FAFO on GitHub

A Pythonista experiment makes me think. Time permitting, I’ll build some files.

Last night, while somewhat watching the Lions do really well in the first half, I wrote the following code, in my iPad’s Pythonista appL

import pytest
from collections import namedtuple

def test_tagset_exists():
    ts = TagSet()
    
def test_add():
    ts = TagSet()
    ts.add_at("ron", "author")
    assert ts.has_at("ron", "author")
    
def test_subset():
    s1 = TagSet()
    s1.add_at("ron", "author")
    s2 = TagSet()
    s2.add_at("bill", "author")
    s2.add_at("ron", "author")
    
    assert s1.is_subset(s2)
    assert not s2.is_subset(s1)


Atom = namedtuple("Atom", ["value", "name"])


class TagSet:
    def __init__(self):
        self._cont = set()
        
    def add_at(self, value, name):
        self._cont.add(Atom(value, name))
        
    def has_at(self, v, n):
        return (v, n) in self._cont
        #return any([value == v and name == n for value, name in self._cont])
        
    def is_subset(self, s):
        #return all([s.has_at(v, n) for v, n in self._cont])
        return self._cont.issubset(s._cont)

WHAT YOU ARE ASKED TO DO
According to the post about the Pythonista experiment, on what device did the writer use Pythonista to write the code?

EXTRACTED ENTRIES
{"compound": "Cs2KBiCl6 (cesium potassium bismuth chloride)", "space_group": "P21/c, no. 14", "method": "ML-r2SCAN+rVV10", "conduction-band effective mass [m₀]": 1.33}
{"compound": "Ac3N8P2Pa", "space_group": "P-3m1, no. 164", "method": "ML-HSE06 with spin-orbit coupling where it matters, over all directions", "conduction-band effective mass [m₀]": 5.8}
{"compound": "Ge10I2OSe3", "space_group": "P-1, no. 2", "method": "ML-r2SCAN+rVV10", "conduction-band effective mass [m₀]": 0.29}
{"compound": "SnPbO3", "space_group": "P2/c", "method": "ML-r2SCAN+U", "conduction-band effective mass [m₀]": 0.58}
{"compound": "CsTlVS3 (cesium thallium vanadium sulfide)", "space_group": "P-1, no. 2", "method": "ML-r2SCAN+rVV10", "conduction-band effective mass [m₀]": 4.6}
{"compound": "Cu2ScAlO4 (copper scandium aluminum oxide)", "space_group": "C2/c, no. 15", "method": "ML-DFT-r2SCAN", "conduction-band effective mass [m₀]": 0.81}
{"compound": "AgMgCoF6", "space_group": "P-31c", "method": "ML-r2SCAN+U", "conduction-band effective mass [m₀]": 25.2}
{"compound": "Ga4OS7Sb2", "space_group": "P1, no. 1", "method": "ML-DFT-r2SCAN", "conduction-band effective mass [m₀]": 0.80}
{"compound": "K6Cl5F", "space_group": "C2/m", "method": "ML-r2SCAN+rVV10", "conduction-band effective mass [m₀]": 0.47}
{"compound": "Tl2PbS3 (thallium lead sulfide)", "space_group": "C2/m, no. 12", "method": "ML-DFT-r2SCAN", "conduction-band effective mass [m₀]": 0.33}
{"compound": "I6Li2Se", "space_group": "R-3, no. 148", "method": "ML-r2SCAN+rVV10", "conduction-band effective mass [m₀]": 1.41}
{"compound": "TlMnCr2O8 (thallium manganese chromium oxide)", "space_group": "C2/m, no. 12", "method": "ML-r2SCAN+U", "conduction-band effective mass [m₀]": 3.9}
{"compound": "Ho2AgScSe5 (holmium silver scandium selenide)", "space_group": "Cmc21, no. 36", "method": "ML-r2SCAN+rVV10", "conduction-band effective mass [m₀]": 0.71}
{"compound": "NaGe (sodium germanide)", "space_group": "C2/c, no. 15", "method": "ML-DFT-r2SCAN", "conduction-band effective mass [m₀]": 0.34}
{"compound": "Sr2Ga2S5 (strontium gallium sulfide)", "space_group": "Cm, no. 8", "method": "ML-r2SCAN+rVV10", "conduction-band effective mass [m₀]": 0.41}
{"compound": "CdCl2O2PbSr", "space_group": "P1, no. 1", "method": "ML-DFT-r2SCAN", "conduction-band effective mass [m₀]": 1.04}
{"compound": "ordered YTe0.5S1.5", "space_group": "Pm, no. 6", "method": "ML-r2SCAN+rVV10", "conduction-band effective mass [m₀]": 0.35}
{"compound": "Er2Cd2GeO7", "space_group": "P-421m", "method": "ML-DFT-r2SCAN", "conduction-band effective mass [m₀]": 0.37}
{"compound": "KLiW4O13", "space_group": "P-3", "method": "ML-r2SCAN+rVV10", "conduction-band effective mass [m₀]": 2.01}
{"compound": "Cs2RbTaTe4 (cesium rubidium tantalum telluride)", "space_group": "I-42m, no. 121", "method": "ML-r2SCAN+rVV10", "conduction-band effective mass [m₀]": 0.85}
{"compound": "C13H7Cl2P2O2", "space_group": "P-1, no. 2", "method": "ML-r2SCAN+rVV10", "conduction-band effective mass [m₀]": 5.6}
{"compound": "Ba2VF6 (barium vanadium fluoride)", "space_group": "P21/c, no. 14", "method": "ML-r2SCAN+U", "conduction-band effective mass [m₀]": 0.58}
{"compound": "CaMnH3 (calcium manganese hydride)", "space_group": "Pm-3m, no. 221", "method": "ML-DFT-r2SCAN", "conduction-band effective mass [m₀]": 0.88}
{"compound": "BrF3FrRb", "space_group": "P-1, no. 2", "method": "ML-DFT-r2SCAN", "conduction-band effective mass [m₀]": 2.56}
{"compound": "MgFeSiO5", "space_group": "C2/c", "method": "ML-r2SCAN+U", "conduction-band effective mass [m₀]": 1.89}
{"compound": "α-MgO4S", "method": "ML-HSE06 with spin-orbit coupling where it matters, over all directions", "conduction-band effective mass [m₀]": 0.49}
{"compound": "Ge3MoO18Sn3W2", "space_group": "P42/mnm, no. 136", "method": "ML-r2SCAN+U", "conduction-band effective mass [m₀]": 4.0}
{"compound": "BaYNiO4 (barium yttrium nickel oxide)", "space_group": "P21/c, no. 14", "method": "ML-r2SCAN+U", "conduction-band effective mass [m₀]": 1.65}
{"compound": "CsNp3RbS8Sr", "space_group": "C2, no. 5", "method": "ML-r2SCAN+rVV10", "conduction-band effective mass [m₀]": 9.4}
{"compound": "SrNa6F8 (strontium sodium fluoride)", "space_group": "P21/c, no. 14", "method": "ML-DFT-r2SCAN", "conduction-band effective mass [m₀]": 0.57}
{"compound": "Sr2CaF6 (strontium calcium fluoride)", "space_group": "Cmce, no. 64", "method": "ML-DFT-r2SCAN", "conduction-band effective mass [m₀]": 0.57}
{"compound": "C10H9BrN2O6", "space_group": "P-1, no. 2", "method": "ML-r2SCAN+rVV10", "conduction-band effective mass [m₀]": 7.8}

Predictions of a model fitted to DFT for possibly hypothetical materials:

ML-r2SCAN+rVV10 gives amorphous Co53Nb47 oxide (remark: a learned potential made the glass) a mean bond length of 1.97 Å.

ML-r2SCAN+rVV10 predicts that amorphous Si70La13Ca9P8 oxide (remark: a learned potential made the glass) has a mean bond length of 1.87 Å.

COMPLETED EXERCISE
An iPad.